6 – Should I want to sign with a label?

As with many questions these days, those asking this question don’t have quite the up-to-date awareness they should have.  What can a label offer you?  support, advice, distribution, marketing, expertise?  Maybe, and all at a price usually.  The way larger labels recoup this money is quite vicious.  

So what next?  Small labels have less of everything including money, expertise and professionalism although there are some that are great.  It is all about relationships – if you work closely with a label, they will understand you more and be able to do more for you.

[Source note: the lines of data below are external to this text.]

Calculated properties

When tetragonal Pb₄Ga₄GeS₁₂ (P4̄2₁c) (on the r2SCAN structure) is calculated with G0W0@HSE06, the calculated band gap is 3.60 eV. In experiments on Pb4Ga4GeS12 (P-421c), the band gap is 2.28 eV (optical absorption edge).
We ran revPBE on CdI2-type GeI₂ (P3̄m1) (remark: it relaxed far from the starting structure) and found that its calculated least direct gap is 2.55 eV. In the lab, it shows a band gap of 2.59 eV (optical measurement).
We ran HSE06 on orthorhombic Cs₄Ge(P₂Se₆)₂ (Pca2₁) (remark: it relaxed far from the starting structure) and found that its calculated band gap is 2.50 eV. Experiment gives Cs4Ge(P2Se6)2 (orthorhombic) a band gap of 2.0 eV.
When ulexite (NaCaB₅O₆(OH)₆·5H₂O) is calculated with optB88-vdW, the elastic constant C33 is 68.9 GPa, the elastic constant C44 is 19.5 GPa and the elastic constant C66 is 14.0 GPa.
DFT results

Formula	Space group	Case	Functional	Remark	Theoretical bandgap energy [eV]
InAl3P3As	Amm2, No. 38	at 1 GPa	LMBJ	-	1.51
Ga4AlP4Sb	Imm2, No. 44	-1% biaxial strain in the (001) plane	B1WC	-	1.38
YMn2Si2	Fmmm, No. 69	-	vdW-DF-cx	-	0.00
Sn3TeSe8	R-3m, No. 166	-	HSE06+D3(BJ)	doubtful: the gap is so narrow that the bands may be crossed or inverted	0.08
Ag2SeS	Cm, No. 8	-	hybrid DFT (HSE06)	doubtful: it relaxed to a cell whose proportions differ from the given one's by over 8%	0.00
AgCu2GaO4	I-42m, No. 121	-	MS1	-	0.42
ZrAuAl	P6_3mc, No. 186	-	DFT (LDA)	-	0.00
ellisite (Tl3AsS3)	-	on the lattice of Tl3SbS3	DFT-PBEsol	-	0.95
Calculated properties

When an In atom (bonded to 5 O; to 6 O without the defect; 2.94 Å from the defect) at interstitial H (charge -1; as a hydroxyl; nearest metals Ga at 2.2 Å, Zn at 2.4 Å, Ga at 2.4 Å, In at 2.9 Å and Ga at 3.0 Å) in amorphous InGaZnO4 is calculated with LAK on r2SCAN geometries (remark: such values missed their lab check, which had only other elements; a learned potential made the glass; metals trap two of the electrons, and in HSE06 such forms are almost never as stable as charge +1; includes a lasting rearrangement of the glass), the ¹¹⁵In C_Q is -184 MHz.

It may come down to starting off with self-release.  You have control over the product from the writing and recording stage through to the dissemination.  You get to make all the decisions and that’s the drawback.  It requires hard work to develop a business plan and that means knowing where you want to be by such-and-such time and discovering the tools and resources that will help you to achieve your goals.

The Internet doesn’t solve all the problems for ‘unsigned’ artists, it merely provides a set of tools that will enable you disseminate your work without having to press thousands of CD’s.

What to do next:

1 – Draw up a list of things you want to achieve in 1, 3 and 5 years (or short, medium and long term if you prefer)

2 – Decide what resources you might need i.e. manager, money, luck, training etc.

3 – Network – and that doesn’t mean attending stand-up meetings with bad warm white wine, but a place where you can meet those people that could help you advance your plan.

4 – Now go do.


1 – How does copyright work?

There are 3 kinds of copyright in a piece of recorded music.

1 – The author/composer/songwriter copyright

2 – The recording copyright

3 – The performer copyright

1a – If you write a song, then the copyright lasts for 70 years after your death.  You can loan it to someone (assigning) via a publishing agreement or similar.

2a – If you own the recording copyright, it lasts for 50 years after the year of production.

3a – If you perform on a recording as either a featured or unfeatured performer, it lasts for 50 years after the of production.

Your music activity can earn you money called royalties when someone uses it.

1b – MCPS/PRS collect royalties for the first copyright when a piece of music is sold, covered, performed or otherwise used in public.

 2b – PPL – collect royalties for record companies when a recording is publicly used.

3b – PPL collect royalties for performers when a recording is publicly used.